Are… are we playing now? Is this fun?
I know they have to make money, and flogging Lego blocks to corporations for inflated sums under the guise of team building is a genius strategy and full props to the marketing team who came up with it. But it’s not play and there’s something quite sinister about the idea that this most sacred, most human, of human pastimes can be packaged in this way.
But! You know what is play? Filling your billiard room with earthworms.
So, Charles Darwin, right. He’s the dude with the evolution and what have you. But he was also absolutely obsessed with worms. So much so that he filled his billard room with earthworms, which is exactly what I would do if I, too, had a billiard room.
He spent years letting them live rent-free in his home, during which time he composed music especially for them to see how they would respond, shone lights at them to see if they danced, generally hung out with them like they were all friends.
Anyhoo, over the years, many people have pondered that what this actually means is that we should all do more stuff, just like Darwin. “Slow motion multitasking” is what economist and author Tim Harford calls it. But I’m not convinced. I prefer to think what Charles Darwin was doing is what we at Writers’ HQ like to call dicking about.
He was curious about a thing and so he kept exploring and poking at a thing with no specific end goal in mind. His curiosity was enough to warrant years of intense and weird exploring and poking. I like to picture him having a jolly nice time in the process, hanging out with his wormy friends and just, ya know, vibing. In a way, it’s almost unfortunate that his decades of earthworms-in-the-billiard-room led to a seminal book in the history of human understanding of the world, The Formation of Vegetable Mould Through the Action of Worms, With Observations on Their Habits, often shortened to just Worms.

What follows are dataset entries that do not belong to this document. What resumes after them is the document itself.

compound	space group	case	functional	remark	result	lab value
Hf2TaVC4	I4/mmm	-	hybrid DFT (HSE06)	doubtful: it includes the strain energy of another functional's geometry	formation energy -0.75 eV per atom	-
tetragonal diplatinum silicide	-	+2% [001] uniaxial strain, lateral dimensions fixed	MACE-MPA-0 (machine-learned potential)	doubtful	energy relative to the unstrained cell 4.340 meV/atom; uniaxial stress, positive in tension 4.220 GPa	-
chalcopyrite copper gallium disulfide	No. 122	-	hybrid DFT (HSE06)	without LO-TO splitting	highest zone-center phonon 364 cm⁻¹	highest zone-centre phonon = 372 cm⁻¹ (chalcopyrite, Raman spectroscopy)
Cs2 F6 Li1 Mo1	No. 225	-	DFT (r2SCAN)	-	volume 16.1 Å³ per atom	-
scandium vanadate (ScVO4)	No. 63	-	DFT-PBEsol	-	theoretical smallest direct gap 2.998 eV	ScVO4 (I41/amd): optical gap = 3.49 eV (77 K, lowest band of the luminescence excitation spectrum)
ordered GeS1.25Te0.75	No. 156	-	DFT (LDA)	-	density of states within about 0.4 eV of the Fermi level 0.383 states/eV per atom	-
ordered Ga0.5Al0.5Te0.5S0.5	No. 156	under biaxial strain of -2.4% in the (0001) plane	HSE06+D3(BJ)	-	theoretical smallest direct gap 1.602 eV	-
Fe1 Ni1 P1	No. 189	under +3.6% shear between [11-20] and [0001]	DFT-PBEsol	-	density of states within about 0.2 eV of the Fermi level 0.622 states/eV per atom; spin polarisation near the Fermi level -69.92 %; largest spin moment on one atom 1.300 μB; energy relative to the unstrained cell 5.366 meV/atom; shear stress 4.508 GPa	-
Ru1 V2	No. 12	-	mBEEF	-	theoretical band gap 0.00 eV	-
In2 N7 Sc3 Y2	No. 160	under biaxial strain of -4.5% in the (0001) plane	PET-OMat-S (machine-learned potential)	without LO-TO splitting	highest zone-center phonon 644 cm⁻¹	-
strontium orthoplumbate (Sr2PbO4)	No. 11	-	DFT-PBEsol	without LO-TO splitting	highest zone-center phonon 631 cm⁻¹	-
Al3 La2 Zn1	No. 166	-	DFT (LDA)	-	density of states within about 0.2 eV of the Fermi level 0.504 states/eV per atom; shear modulus (Hill average) 45.07 GPa; Young's modulus (Hill average) 112.1 GPa; elastic constant C11 136.6 GPa; elastic constant C12 36.31 GPa; elastic constant C13 44.87 GPa	-
ordered Cu2ZrSe1.5S1.5	No. 8	-4.5% (001) biaxial strain, out-of-plane dimension fixed	PET-MAD-S 1.6 (machine-learned potential)	-	lowest optical phonon at the zone centre (negative if imaginary) 25.31 cm⁻¹	-
ordered Ga1.5Al0.5AsBi	No. 156	-	DFT (r2SCAN)	-	lowest optical phonon at the zone centre (negative if imaginary) 26.96 cm⁻¹	-
Pb2 S1 Sn1 Te2	No. 44	-	PBE0	-	theoretical band gap 1.13 eV	-
Ag2 Be1 Sn1 Te4	No. 121	-	r2SCAN+rVV10	-	density of states within about 0.2 eV of the Fermi level 0.102 states/eV per atom	-
B1 In3 N2 P2	No. 115	under biaxial strain of +0.75% in the (001) plane	DFT (r2SCAN)	-	volume 16.9 Å³ per atom	-
aluminum arsenide (AlAs)	-	under biaxial strain of +0.75% in the (110) plane	TM	-	volume 22.8 Å³ per atom	unstrained AlAs (F-43m): volume = 22.67 Å³/atom (diffraction)
ordered AgBSe0.5Te1.5	No. 5	under biaxial strain of +3% in the (001) plane	PET-OMat-S (machine-learned potential)	-	volume 23.9 Å³ per atom	-
Ca3 Ga1 O1	No. 221	under biaxial strain of -0.8% in the (001) plane	HSEsol	-	theoretical band gap 0.00 eV	-
Cu1 Hf2 Pd1	No. 123	-	LDA+SOC	-	density of states within about 0.2 eV of the Fermi level 0.913 states/eV per atom; mean Fermi velocity 3.238 10⁵ m/s	-
C2 Hf1 Si1	No. 26	-3.6% (001) biaxial strain, out-of-plane dimension fixed	AM05	-	theoretical band gap 0.00 eV	-
VPd7	I4/mmm	-	hybrid DFT (HSE06)	-	elastic constant C33 248.0 GPa; elastic constant C44 93.51 GPa; Poisson's ratio (Hill average) 0.331; longitudinal speed of sound in a polycrystal 4.991 km/s; transverse speed of sound in a polycrystal 2.511 km/s; elastic Debye temperature 343.3 K	-
BaPd2Au	R-3m	-	PET-OMAD-S (machine-learned potential)	-	shear modulus (Hill average) 22.86 GPa; Young's modulus (Hill average) 60.28 GPa; elastic constant C11 147.6 GPa; elastic constant C12 50.77 GPa; elastic constant C13 10.61 GPa; elastic constant C33 88.41 GPa	-
ordered Mg0.5Zn0.5O	No. 164	under uniaxial strain of +1% in the [0001] direction	DFT (LDA)	-	energy relative to the unstrained cell 0.867 meV/atom; uniaxial stress, positive in tension 3.030 GPa	-
ordered ZnSe0.5S0.5	No. 115	-	DFT (r2SCAN)	-	energy of mixing from ZnS and ZnSe in the F-43m structure 10.47 meV/atom	-
In2O3	P63/mmc	at 4 GPa	DFT (LDA)	-	volume 12.7 Å³ per atom	In2O3 (R-3c) at ambient pressure: volume = 12.61 Å³/atom (diffraction)
yttrium sesquiselenide (Y2Se3)	No. 15	-	GAM	doubtful	hole mass (harmonic mean over directions) 0.484 m_e	-
lithia (Li2O)	No. 225	under uniaxial strain of +3% in the [111] direction	DFT-PBEsol	-	lowest optical phonon at the zone centre (negative if imaginary) 398.2 cm⁻¹; lattice thermal conductivity across the c axis at 300 K 17.97 W/(m K); lattice thermal conductivity along the c axis at 300 K 15.28 W/(m K); mean lattice thermal conductivity at 300 K with a single isotope of each element 17.51 W/(m K)	-
Ga1 Zr5	No. 123	-	DFT (LDA)	-	volume 20.4 Å³ per atom	-
CdI2-type silicon disulfide	-	-	PET-OMAD-S+D3(BJ) (machine-learned potential)	-	lowest optical phonon at the zone centre (negative if imaginary) 255.6 cm⁻¹	-
niobium indium carbide MAX phase	-	-	TPSS	-	density of states within about 0.2 eV of the Fermi level 0.454 states/eV per atom	-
Calculated properties

Within AM05, neutral V_Cs in beta-CsBiS2 (32-atom cell, from the pure elements) (remark: doubtful: it includes the strain energy of another functional's geometry) is found to have an energy of formation of 3.23 eV.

Because this kind of dicking about can lead to Really Big Good Things, it’s very easy to lose sight of the directionlessness of the original dicking about and, much like Tim Harford, LinkedIn-ify it.
Of course, it’s interesting to ask why we play, but it also doesn’t really matter. In his essay, Graeber says: “Why does the existence of action carried out for the sheer pleasure of acting, the exertion of powers for the sheer pleasure of exerting them, strike us as mysterious? What does it tell us about ourselves that we instinctively assume that it is?”
I’d like to add: what does it tell us about ourselves that we struggle to conceive of acting out of sheer pleasure without desperately trying to ascribe another purpose to it?
We can ask ourselves why we play, but to set out to play with a purpose is counterintuitive. We play because it’s fun. That’s the long and the short of it.
And so then, when writing stops being fun or becomes stressful, or when we find ourselves in the downward spiral of hating what we write and feeling bad when we write and then feeling bad for not writing, it is worth coming back to this original place: we write because it’s fun, because we enjoy it, because it’s playful, and you are allowed to enjoy things for no other reason than you enjoy them.
Writing shouldn’t be a chore. Sure, sometimes it’s hard but writing is an exploration of the deepest parts of what it means to be human. It’s at once absurd, ephemeral and vital. It’s powerful work and it’s all too easy to get bogged down in our own sense of seriousness. But when we bring the joy, the rest follows easily (ish).
All of which is to say, somewhat confusingly if you’ve ever read our logo: start dicking about and go write.